Today i am procrastinating. i know i shouldn't be, but i can't stop myself. i woke up around eight, which is just about right, as i finally got my sleep schedule regulated after weeks of insomnia. It's the day after Chubuncle's birthday, and it made me think of Chubaunt, because she's due in a week and a half but Chubuncle and his father were both born on February 28 on a leap year and wouldn't it be crazy if his baby was too? So i read Chubaunt's blog, which always makes me laugh and feel happy, and then went on to read I Remember..., which i haven't enjoyed in a very long time. i've read posts dated a year ago and still haven't gotten back to what i had read. What she writes is so engrossing that i don't want to stop reading it, to have lived such a full life that was full of life, and to still be living it, it blows me away. (Both of these blogs are linked to on the right.)
Lately i have been feeling a very strong sense of me, of peace that i am where i am supposed to be, and the sensation that something important is about to happen. You see, today i should be finding a procter for my upcoming English midterm, and doing the homework for State Government and Technical Writing that is due today (that i should have already done, truth be told, and then would not be so hard pressed to do it now), but i don't feel like doing those things. i feel like reading, and writing, and listening to music, and dancing, and being. i feel like continuing to be myself, a self that is more in touch with herself and who she is than she has ever been before. And yet i lack direction, i feel like i'm standing on the edge of the cliff but i don't know which direction to dive, and i have many different directions to choose from.
i have turned my back on film school now... should i stay at Mesa State or go to another college? Should i finish college at all or find a way to support myself now? If i am going to finally start my career, how will i support myself? My thoughts turn to freelance writing, but while i am at school i do not have the time for it. Could i support myself with my writing? Would it be important for me to get my degree? i want to fly now, why do i always have to wait??? i am so sick of waiting, and sacrificing, and denying myself. Can't i serve others by being myself? Is there no way for me to be happy and whole while also being able to support myself and contributing to society?
Why am i always at a crossroads no matter what choices i make? i strive so hard, and yet i never get anywhere. All the choices before me are always forward, never back, but they never get me to where i am going. i don't feel depressed in this space, just dissatisfied with the options that are before me, which are so few. i feel as if there is something that i'm missing, that i should have seen already, but i don't see it. At church on Sunday (the second church we went to... which is a story in itself) was the first time that i heard a pastor confirm in a sermon that sometimes the hard places, the darkness, the lows, are exactly where God wants us to be, are His perfect will. He talked about what i have been dealing with for eight years, the fact that the plan God has for us isn't always easy.

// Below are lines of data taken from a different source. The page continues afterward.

Relaxed structures: Sc2TiPt9

One point defect at a time was put into Sc2TiPt9: Sc vacancy; Pt vacancy (site 2 of 4); Pt vacancy (site 3 of 4). The perfect cell has 24 atoms. Its lattice was held, and the atoms relaxed.

Sc2TiPt9 (P4/mmm), relaxed in r2SCAN:
{"group": "P4/mmm", "cell": {"a": 3.96, "c": 11.855}, "sites": [["Pt", "1c", 0.5, 0.5, 0], ["Pt", "2e", 0, 0.5, 0.5], ["Pt", "2h", 0.5, 0.5, 0.3306], ["Pt", "4i", 0, 0.5, 0.1607], ["Sc", "2g", 0, 0, 0.3337], ["Ti", "1a", 0, 0, 0]]}

Sc2TiPt9 (P4/mmm), relaxed in PBEsol:
{"group": "P4/mmm", "cell": {"a": 3.934, "c": 11.792}, "sites": [["Pt", "1c", 0.5, 0.5, 0], ["Pt", "2e", 0, 0.5, 0.5], ["Pt", "2h", 0.5, 0.5, 0.3308], ["Pt", "4i", 0, 0.5, 0.161], ["Sc", "2g", 0, 0, 0.3338], ["Ti", "1a", 0, 0, 0]]}

A neutral Sc vacancy in Sc2TiPt9 (P4/mmm), 24-atom cell, relaxed in r2SCAN:
{"group": "I4mm", "cell": {"a": 5.601, "c": 23.71}, "sites": [["Pt", "4b", 0, 0.5, 0.1662], ["Pt", "4b", 0, 0.5, 0.3347], ["Pt", "4b", 0, 0.5, 0.4991], ["Pt", "8c", 0.2463, 0.2463, 0.7526], ["Pt", "8c", 0.2479, 0.2479, 0.9175], ["Pt", "8c", 0.25, 0.25, 0.0803], ["Sc", "2a", 0, 0, 0.1715], ["Sc", "2a", 0, 0, 0.3331], ["Sc", "2a", 0, 0, 0.6676], ["Ti", "2a", 0, 0, 0.4945], ["Ti", "2a", 0, 0, 0.9989]]}

A neutral Sc vacancy in Sc2TiPt9 (P4/mmm), 24-atom cell, relaxed in PBEsol:
{"group": "I4mm", "cell": {"a": 5.564, "c": 23.585}, "sites": [["Pt", "4b", 0, 0.5, 0.1663], ["Pt", "4b", 0, 0.5, 0.3346], ["Pt", "4b", 0, 0.5, 0.4991], ["Pt", "8c", 0.2465, 0.2465, 0.7525], ["Pt", "8c", 0.2479, 0.2479, 0.9173], ["Pt", "8c", 0.25, 0.25, 0.0805], ["Sc", "2a", 0, 0, 0.1713], ["Sc", "2a", 0, 0, 0.333], ["Sc", "2a", 0, 0, 0.6677], ["Ti", "2a", 0, 0, 0.4949], ["Ti", "2a", 0, 0, 0.9988]]}

A neutral Pt vacancy (site 2 of 4) in Sc2TiPt9 (P4/mmm), 24-atom cell, relaxed in r2SCAN:
{"group": "Fmmm", "cell": {"a": 7.921, "b": 7.921, "c": 23.71}, "sites": [["Pt", "4a", 0, 0, 0], ["Pt", "8c", 0, 0.25, 0.25], ["Pt", "8e", 0.25, 0.25, 0], ["Pt", "8i", 0, 0, 0.1704], ["Pt", "8i", 0, 0, 0.3316], ["Pt", "16j", 0.25, 0.25, 0.1685], ["Pt", "16m", 0, 0.2455, 0.0835], ["Sc", "16n", 0.2401, 0, 0.419], ["Ti", "8d", 0.25, 0, 0.25]]}

A neutral Pt vacancy (site 2 of 4) in Sc2TiPt9 (P4/mmm), 24-atom cell, relaxed in PBEsol:
{"group": "Fmmm", "cell": {"a": 7.869, "b": 7.869, "c": 23.585}, "sites": [["Pt", "4a", 0, 0, 0], ["Pt", "8c", 0, 0.25, 0.25], ["Pt", "8e", 0.25, 0.25, 0], ["Pt", "8i", 0, 0, 0.1701], ["Pt", "8i", 0, 0, 0.3316], ["Pt", "16j", 0.25, 0.25, 0.1684], ["Pt", "16m", 0, 0.245, 0.0836], ["Sc", "16n", 0.2397, 0, 0.4192], ["Ti", "8d", 0.25, 0, 0.25]]}

A neutral Pt vacancy (site 3 of 4) in Sc2TiPt9 (P4/mmm), 24-atom cell, relaxed in r2SCAN:
{"group": "I4mm", "cell": {"a": 5.601, "c": 23.71}, "sites": [["Pt", "2a", 0, 0, 0.0007], ["Pt", "2a", 0, 0, 0.1664], ["Pt", "2a", 0, 0, 0.4989], ["Pt", "2a", 0, 0, 0.6648], ["Pt", "2a", 0, 0, 0.8346], ["Pt", "8c", 0.2482, 0.2482, 0.2508], ["Pt", "8c", 0.2492, 0.2492, 0.419], ["Pt", "8c", 0.2498, 0.2498, 0.5803], ["Sc", "4b", 0, 0.5, 0.1673], ["Sc", "4b", 0, 0.5, 0.3331], ["Ti", "4b", 0, 0.5, 0.4993]]}

A neutral Pt vacancy (site 3 of 4) in Sc2TiPt9 (P4/mmm), 24-atom cell, relaxed in PBEsol:
{"group": "I4mm", "cell": {"a": 5.564, "c": 23.585}, "sites": [["Pt", "2a", 0, 0, 0.0006], ["Pt", "2a", 0, 0, 0.1664], ["Pt", "2a", 0, 0, 0.499], ["Pt", "2a", 0, 0, 0.665], ["Pt", "2a", 0, 0, 0.8346], ["Pt", "8c", 0.2483, 0.2483, 0.2507], ["Pt", "8c", 0.2493, 0.2493, 0.4189], ["Pt", "8c", 0.2498, 0.2498, 0.5805], ["Sc", "4b", 0, 0.5, 0.1674], ["Sc", "4b", 0, 0.5, 0.3331], ["Ti", "4b", 0, 0.5, 0.4993]]}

Last night i watched Lost and it was a Desmond flashback to when he was at boot camp. His mind was flashing back and forth between the two times, and if he could not find anything to anchor himself to the future then he would die. He had to find Penny in the past to get her phone number so he could call her on Christmas Eve eight years later. It struck me that eight years is such a long time to be separated from the one that you love. It made me think about what anchors me to the future, i have no person that i can see face to face, that i can talk to on the phone, or hold their hand and kiss them on the face. i have God. He is so silent, and yet i hear Him. i cannot hear Him, but i feel so often that i just know what He wants and is thinking even though i can't hear it and it is so beyond my comprehension. i wish i could see it in a dream or vision, but it is not as easy as that, i have to just take it on faith. i struggle to put this in words, but i cannot, and it is time for me to go. i have so much to say and yet no words to say it with. So i stand here on the edge and wonder: which way do i leap?